It was quite an impressive result, bearing in the mind the run of form that we've been going through. A five-point win has really put us back in the mix at the right end of the table.

For me, the most obvious change from previous weeks was the attitude of the players, but not in terms of training or anything like that – we all train hard and work hard.

It was more in terms accepting a tackle and trying to make an impact on the game, rather than just trying to do a job. The best thing from the weekend for me were the ball carries. You could see the boys were carrying with a real attitude, a real spikiness. You could tell it was going to take a good tackle, or more than one person, to bring them down.

The boys spoke about that in the week, and then they put it on the field, which is what it's all about.

It's not necessarily something you can turn off and on either. You can go on a slippery slope where you think it's good one week but then four weeks down the line it's not very good.

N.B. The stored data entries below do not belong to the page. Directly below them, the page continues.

| crystal | symmetry | system | functional | remark | energy of the pair relative to the two isolated defects [eV] |
|---|---|---|---|---|---|
| triclinic Na3Sr3La3O2F16 | P1 | pair in the close arrangement | vdW-DF-cx | doubtful: it includes the strain energy of another functional's geometry | -2.179 |
| orthorhombic Sr2TaNb4CO8 | Fmm2 | middle impurity pair | DFT-PBEsol | doubtful | 0.014 |
| triclinic Ga7AlSiAs7 | P1 | pair in the close arrangement | DFT (LDA) | doubtful: it includes the strain energy of another functional's geometry | 0.014 |
| monoclinic Rb2Sr4Bi2O9F | Cm | two solute atoms far from each other | DFT-HSE06 | doubtful: it includes the strain energy of another functional's geometry | -2.238 |
| orthorhombic Ga6Al2P2SiSb5 | Amm2 | two solute atoms far from each other | DFT (LDA) | doubtful: it includes the strain energy of another functional's geometry | 0.076 |
| triclinic Cu4Hg2Sn2Te7I | P1 | middle impurity pair | DFT (LDA) | doubtful: it includes the strain energy of another functional's geometry | -0.002 |
| triclinic Al16P10SiAs5 | P1 | middle impurity pair | vdW-DF2 | doubtful: it includes the strain energy of another functional's geometry | -0.116 |
| cubic Ir4ZnSn7 | Fd-3m | two solute atoms far from each other | DFT-HSE06 | doubtful: it includes the strain energy of another functional's geometry | -0.086 |
| monoclinic Cu4Zn2Sn2CSe7 | Cm | middle impurity pair | mBEEF | doubtful: it includes the strain energy of another functional's geometry | 0.138 |
| monoclinic Ti4In9Hg | Pm | middle impurity pair | DFT-PBEsol | doubtful: the reference from which the result counts may be unsound | 0.003 |
| orthorhombic In2Al6SnSb7 | Imm2 | middle impurity pair | SCAN+rVV10 | doubtful: it includes the strain energy of another functional's geometry | -0.203 |
| tetragonal Ca2Ta25C27 | I4/mmm | middle impurity pair | DFT-PBEsol | doubtful | 0.456 |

Then, if you look back at the games on video you can notice a very small decrease in the intensity of the carries or the attitude, but because it's such a small decrease you don't realise you're doing it at the time.

You get to a point where you accept that something has to change, which is what we did.

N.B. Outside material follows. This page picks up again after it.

Calculated properties

With PET-OMat-S+D3(BJ) (machine-learned potential), we obtain for Bi2In4SeTe8 in Cm a mean atomic volume of 31 A^3/atom.

Calculations on Fe2MnNi7Pd2 in P4mm (+1% equibiaxial strain in (001)) with GGA-PBEsol yield a mean atomic volume of 12 A^3/atom.

Calculations on GeO6SiW in P2 (+3% [001] uniaxial strain) with MACE-MPA-0 (machine-learned potential) yield a mean atomic volume of 18 A^3/atom.

Calculations on Hg5PbS3Se3 in Cm with PET-MAD-S 1.6+D3(BJ) (machine-learned potential) yield a mean atomic volume of 28 A^3/atom.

In the week, during training, that means finishing off every move, being as hard on yourself as you can, and setting a standard.

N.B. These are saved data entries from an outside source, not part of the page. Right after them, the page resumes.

Simulation summary

compound; symmetry; case; measured; theory; result
Sr3InO; Pm-3m; -; -; HSE03; lowest q = 0 optical phonon frequency ν_opt (minus sign if imaginary) 80.20 cm^-1
ordered Cd0.25Zn0.75WO4; P2, monoclinic; +1% equibiaxial strain in (100); -; r²SCAN; "lowest q = 0 optical phonon frequency ν_opt (minus sign if imaginary) 65.71 cm^-1; average high-frequency dielectric constant 4.768; mean long-wavelength refractive index 2.184"
Mg3Zn3Se5Te; P3m1, trigonal; -; -; PET-OMAD-S (machine-learned potential); lowest q = 0 optical phonon frequency ν_opt (minus sign if imaginary) 24.41 cm^-1
MgLaPt2P2; P-3m1, trigonal; using the MgLaNi2P2 cell parameters; -; r²SCAN; lowest q = 0 optical phonon frequency ν_opt (minus sign if imaginary) 51.24 cm^-1
o-hafnium dioxide; Pca2_1, orthorhombic; ε_[010] = -1%, uniaxial; unstrained HfO2 (monoclinic, P21/c): thermal conductivity 1.67 W/(m K) (311 K); r²SCAN; "lowest q = 0 optical phonon frequency ν_opt (minus sign if imaginary) 126.2 cm^-1; orientation-averaged phonon thermal conductivity at 300 K 11.70 W/(m K); average κL at 300 K (isotopically pure) 11.74 W/(m K)"
Pd5ZnP; P4/mmm, tetragonal; -; -; r²SCAN; lowest q = 0 optical phonon frequency ν_opt (minus sign if imaginary) 78.27 cm^-1
TaPt2; I4/mmm, tetragonal; -; -; HSE06; lowest q = 0 optical phonon frequency ν_opt (minus sign if imaginary) 113.6 cm^-1
dicobalt nitride; Pnnm, orthorhombic; under +5.4% shear between [001] and [100]; -; HSE06; lowest q = 0 optical phonon frequency ν_opt (minus sign if imaginary) 148.2 cm^-1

Everyone talks about crossing the line in training to be focused and in the right frame of mind, because you're not out there for a huge amount of time. The idea is to maximise, and actually get something out of the training session; to learn something.

It does take concentration, and will to do that. The team that trained last week, you could definitely sense an energy about them, that we probably hadn't had for a few weeks.

People might ask why we don't do that every week, but it just doesn't work like that. We'll probably be fine for a while now, but then something might creep in and the whole thing has to be re-addressed.

If it does, we'll see it on video. Rob and the rest of the coaches spend a lot of time painstakingly reviewing our games.

On the video editing software there is a section for what we call 'highlights', which are such things as big tackles, big ball carries, if you catch a restart, or drive a maul, or if you smash a ruck and blow it to pieces, or get a turnover.

When we win, we tend to have a good number of them. But when we lose, or play poorly, there aren't so many.

Then there are the dreaded checks – we have to watch them, too. Rob's quite tough with his checks. You might get one for a missed tackle, which you know is your fault, but you may also get one for not getting up quick enough from a tackle.

If you've had a bit of a bad game you tend to get a few checks, but you could still win well, and play well, and get just as many.

He's trying to be critical to get things right. Checks are normally quite small things, so if you get them right your game will really improve.

Rob sits and watches every game and codes each incident. Say you're in defence, and you make a tackle or clear out a ruck in attack, he'll click on your name and then move on to the next piece of play. It's very time consuming

Once he's coded it then Chuck, our analysis guy, puts all the information into charts and works out percentages.

People bounce in on a Monday when we've won because they want to look at the highlights and the tries they've scored. When we've lost there's a bit more trepidation, people tend to talk about the checks when there's been a bad performance.

The coaches tend to be very critical, but in a positive way. They will then try to put right in training things we've not done well during the game.

This weekend we have Quins away, who are top of the league and doing very well.

I think the boys are full of confidence, but it's going to be very tough and we'll need to sort out some of the things we didn't do quite so well against Welsh.

Quins love to play rugby, and so do we, so I'm sure there will be some tries involved.